One of the most common mistakes when setting up service monitoring (besides defining lots of unnecessary probes with low thresholds, constantly giving false positives) is checking if a process exists. Let’s say we serve Fubar for our customers. It’s serviced by two daemons, /usr/sbin/{fubard,fubard-spool} and perhaps requires cron.
Do the customers care if an instance of /usr/sbin/fubard is running on your system? No. They just wish to have Fubar ready and available and they aren’t keen on the innards of your setup.
Should you care if the /usr/sbin/fubard process is running? Only if you’re trying to solve a problem with the Fubar service.

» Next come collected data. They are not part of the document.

Calculated properties

PET-OMat-S (machine-learned potential) run on SrPd₃Au₂ (P6/mmm) finished: elastic stiffness c44 = 41.47 GPa, Poisson's ratio (Voigt–Reuss–Hill average) = 0.316, aggregate compressional wave velocity V_P = 3.755 km/s, polycrystalline transverse sound velocity = 1.946 km/s, Debye temperature (elastic) = 238.3 K
MACE-MPA-0 (machine-learned potential) run on HfTiPd2Ge4 (P4mm) finished: elastic stiffness c44 = 67.64 GPa, Poisson's ratio (Voigt–Reuss–Hill average) = 0.299, aggregate compressional wave velocity V_P = 4.741 km/s, polycrystalline transverse sound velocity = 2.541 km/s, Debye temperature (elastic) = 330.0 K
PET-MAD-S 1.6 (machine-learned potential) run on MgHfTiAg (P4mm) finished: elastic stiffness c44 = 65.60 GPa, Poisson's ratio (Voigt–Reuss–Hill average) = 0.295, aggregate compressional wave velocity V_P = 4.049 km/s, polycrystalline transverse sound velocity = 2.183 km/s, Debye temperature (elastic) = 270.4 K
PET-MAD-S 1.6 (machine-learned potential) run on VWSiC3 (P3m1) finished: elastic stiffness c44 = 65.73 GPa, Poisson's ratio (Voigt–Reuss–Hill average) = 0.329, aggregate compressional wave velocity V_P = 6.866 km/s, polycrystalline transverse sound velocity = 3.465 km/s, Debye temperature (elastic) = 513.4 K
SevenNet-0 (machine-learned potential) run on Ta₂Ag₉Ni (P4/mmm), constrained to the Ta₂Pt₉Ni lattice finished: elastic stiffness c44 = 54.35 GPa, Poisson's ratio (Voigt–Reuss–Hill average) = 0.419
PET-MAD-S 1.6+D3(BJ) (machine-learned potential) run on KBaTeF (P4/nmm) finished: elastic stiffness c44 = 18.00 GPa, Poisson's ratio (Voigt–Reuss–Hill average) = 0.289, aggregate compressional wave velocity V_P = 3.361 km/s, polycrystalline transverse sound velocity = 1.832 km/s, Debye temperature (elastic) = 195.3 K
EAM (force field) run on CoPt2Ni9 (P4/mmm) finished: elastic stiffness c44 = 109.2 GPa, Poisson's ratio (Voigt–Reuss–Hill average) = 0.337, aggregate compressional wave velocity V_P = 4.973 km/s, polycrystalline transverse sound velocity = 2.467 km/s, Debye temperature (elastic) = 367.7 K
PET-OMat-S (machine-learned potential) run on MnMo₃Ga₄ (P4/mmm) (remark: not the ground state) finished: elastic stiffness c44 = 46.47 GPa, Poisson's ratio (Voigt–Reuss–Hill average) = 0.362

DFT results

DFT-HSE06 predicts that CdAu2Ga in P63/mmc, hexagonal has a calculated E_gap of 0.0 eV.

According to non-SCC DFTB (tight binding), 2H-carborundum (No. 186) (remark: without LO-TO splitting) has a top optical phonon of 785 cm⁻¹. When SiC (3C (zinc blende), F-43m) is measured, the highest zone-centre phonon is 797.5 cm⁻¹ (292 K, FTIR reflectance).

At the SevenNet-0 (machine-learned potential) level, Ba2O6RuSn (No. 123) (remark: not the ground state; without LO-TO splitting) shows a top optical phonon of 620 cm⁻¹.

At the PBE+D3(BJ) level, PbSnO2 (P4/nmm) (remark: without LO-TO splitting) shows a top optical phonon of 482 cm⁻¹.

At the DFT (PBE) level, ScAlN2 (P3m1) (at 6 GPa) (remark: without LO-TO splitting) shows a top optical phonon of 680 cm⁻¹.

According to LAK, B1 aluminium nitride (remark: without LO-TO splitting) has a top optical phonon of 484 cm⁻¹. In the lab, AlN (F-43m) shows a highest zone-centre phonon of 646 cm⁻¹ (film, infrared spectroscopic ellipsometry).

At the rSCAN level, tellurium-I (remark: without LO-TO splitting) shows a top optical phonon of 141 cm⁻¹. In the lab, Te (P3121) shows a highest zone-centre phonon of 142 cm⁻¹ (crystalline tellurium, Raman scattering).

At the DFT (PBEsol) level, ordered GaP0.25Sb0.75 (No. 115) (remark: without LO-TO splitting) shows a top optical phonon of 309 cm⁻¹.

According to PET-MAD-S 1.6 (machine-learned potential), Sc3InGa2N6 (C2) (remark: without LO-TO splitting) has a top optical phonon of 658 cm⁻¹.

According to PET-OMat-S (machine-learned potential), Ge4PdPt3 (No. 6) (remark: without LO-TO splitting) has a top optical phonon of 237 cm⁻¹.

According to PET-OMat-S (machine-learned potential), Hf2NbO8W (No. 8) (remark: doubtful: it relaxed to a cell whose proportions differ from the given one's by over 8%; without LO-TO splitting) has a top optical phonon of 755 cm⁻¹.

According to MACE-MPA-0 (machine-learned potential), ordered MgS0.5Se0.5 (No. 123) (uniaxial strain ε = -0.75% along [110]) (remark: without LO-TO splitting) has a top optical phonon of 252 cm⁻¹.

At the PET-OMat-S (machine-learned potential) level, As2Se3V3 (No. 189) (remark: not the ground state; without LO-TO splitting) shows a top optical phonon of 298 cm⁻¹.

According to PET-OMat-S+D3(BJ) (machine-learned potential), Hg4Te3Se (P-43m) (on the lattice of Cd4Te3Se) (remark: without LO-TO splitting) has a top optical phonon of 154 cm⁻¹.

According to DFT (PBE), PbZnSe2 (P3m1) (remark: without LO-TO splitting) has a top optical phonon of 191 cm⁻¹.

At the PBE+D3(BJ) level, 3R-molybdenum(IV) sulfide (under 0.5 GPa pressure) (remark: without LO-TO splitting) shows a top optical phonon of 464 cm⁻¹. In experiments on MoS2 (P63/mmc) at ambient pressure, the highest zone-centre phonon is 470 cm⁻¹ (300 K, infrared reflectivity).

At the DFT (r2SCAN) level, wurtzite magnesium selenide (remark: without LO-TO splitting) shows a top optical phonon of 295 cm⁻¹.

At the PET-OMat-S (machine-learned potential) level, Ca2Hg2CSe (P-6) (remark: without LO-TO splitting) shows a top optical phonon of 302 cm⁻¹.

According to DFT (PBEsol), Cd3Hg3Se8Zn2 (No. 35) (+0.8% (001) biaxial strain) (remark: without LO-TO splitting) has a top optical phonon of 207 cm⁻¹.

At the MACE-MPA-0+D3(BJ) (machine-learned potential) level, Zr2PbSiO8 (I-4) (remark: without LO-TO splitting) shows a top optical phonon of 767 cm⁻¹.

According to MACE-MPA-0 (machine-learned potential), gallium orthoniobate (No. 119) (remark: without LO-TO splitting) has a top optical phonon of 621 cm⁻¹.

At the DFT (PBEsol) level, cooperite (platinum monosulfide) (remark: without LO-TO splitting) shows a top optical phonon of 475 cm⁻¹.

At the DFT (LDA) level, SiSn (Pmma) (-2% uniaxial strain along [010]) (remark: without LO-TO splitting) shows a top optical phonon of 409 cm⁻¹.

At the rev-vdW-DF2 level, cadmium(II) chloride (No. 166) (remark: without LO-TO splitting) shows a top optical phonon of 224 cm⁻¹.

At the SevenNet-l3i5 (machine-learned potential) level, Co2FePt (No. 8) (remark: without LO-TO splitting) shows a top optical phonon of 296 cm⁻¹.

Probes checking whether fubard, fubard-spool and cron are running are misleading to say the least. What if the fubard process exists but is frozen by a bug? What if crond exists, but got stuck on I/O? Or fubard-spool seems to be there, but actually is in Z-state?
What you should do is query services exactly as their clients would and check for valid output. Design your software with intrinsic support for instrumentation (probing). Even if it’s closed software or OS components you’re monitoring, there’s always a way to check if it’s actually working. In our example, you can monitor crond simply by setting up a job touching a file every minute and monitoring that file’s mtime in your probe.

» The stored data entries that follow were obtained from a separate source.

{"formula": "monoclinic ordered Sc0.75In0.25N", "sg": "P21/m", "case": "-1.5% strain applied along the [100] axis", "xc": "r2SCAN meta-GGA", "longest In–neighbour distance in the first coordination sphere [angstrom]": 2.325, "average strain perpendicular to the loading direction [%]": 0.329}
{"formula": "hafnium disulfide", "case": "free-standing 2D crystal, biaxially strained in plane by +1.5%", "xc": "DFT (PBEsol)", "calculated band gap [eV]": 1.28}
{"formula": "orthorhombic Ti2WHfO8", "sg": "Pmmm", "xc": "SCAN", "remark": "doubtful: it includes the strain energy of another functional's geometry", "E_f [eV per atom]": -3.07}
{"formula": "ZrNbO4", "sg": "P4/mmm", "xc": "PBE+D3(BJ)-ATM", "calculated band gap [eV]": 0.00}
{"formula": "beta-antimony trioxide", "case": "+1% (010) biaxial strain", "xc": "DFT (PBEsol)", "electron effective mass m* [mₑ]": 0.54}
{"formula": "trigonal Ca3SiSe", "sg": "P3m1", "xc": "WC", "cell volume per atom [Å^3/atom]": 27.8}
{"formula": "Sb4S3SeTe2", "case": "free-standing 2D crystal", "xc": "DFT (PBEsol)", "remark": "doubtful", "electron affinity [eV]": 4.57}
{"formula": "tetragonal calcium magnesium silicide", "sg": "P4/nmm", "expt.": "CaMgSi (Pnma): volume = 22.93 Å³/atom (296 K, diffraction)", "xc": "DFT (PBEsol)", "cell volume per atom [Å^3/atom]": 22.8}
{"formula": "Fe7Pt8Pd", "sg": "Cmmm", "xc": "EAM (force field)", "bulk modulus [GPa]": 225}
{"formula": "tetragonal BaTiO3", "sg": "P4mm", "xc": "PET-MAD-S 1.6 (machine-learned potential)", "lowest optical-branch frequency at the BZ center (negative for an imaginary mode) [cm-1]": -151.0}
{"formula": "PtSSe", "sg": "P-1", "case": "P-1 order with 54% unlike pairs", "xc": "DFT (PBE)", "remark": "doubtful: it includes the strain energy of another functional's geometry", "E_f [eV per atom]": -0.33}
{"formula": "NbMoV2O8", "sg": "Pmmm", "case": "-0.8% biaxial strain in the (001) plane", "xc": "DFT (PBE)", "calculated band gap [eV]": 0.00}
{"formula": "Al2BP3", "sg": "P3m1", "xc": "DFT (PBEsol)", "cell volume per atom [Å^3/atom]": 17.5}
{"formula": "W4GeSi7", "sg": "Pm", "case": "-0.8% biaxial strain in the (001) plane", "xc": "DFT (PBE)", "N(E) within ~0.4 eV of E_F [states/eV per atom]": 0.148, "strain energy per atom [meV per atom]": 3.053, "average in-plane stress (σ_xx + σ_yy)/2 (tensile > 0) [GPa]": -4.352}
{"formula": "trigonal ordered Ga0.5Al0.5As", "sg": "P3m1", "xc": "rSCAN", "calculated band gap [eV]": 1.20}
{"formula": "BaAl2HfO6", "sg": "P4/mmm", "case": "at 5 GPa", "xc": "revTPSS", "electron effective mass m* [mₑ]": 0.51}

That said, you should not avoid monitoring discrete components of your software. In our example, monitoring the client side output of the Fubar service is obviously the goal, but you should also set up probes checking fubard, fubard-spool and crond operation.
If anything is wrong with the service, you will (hopefully) be able to determine which component is at fault simply by looking at your monitoring system’s dashboard. That’s usually one look at a web page – it does matter when your, um, mobile ventilation system has been, erm, impacted.
PS. all of the above also applies to checking PID files.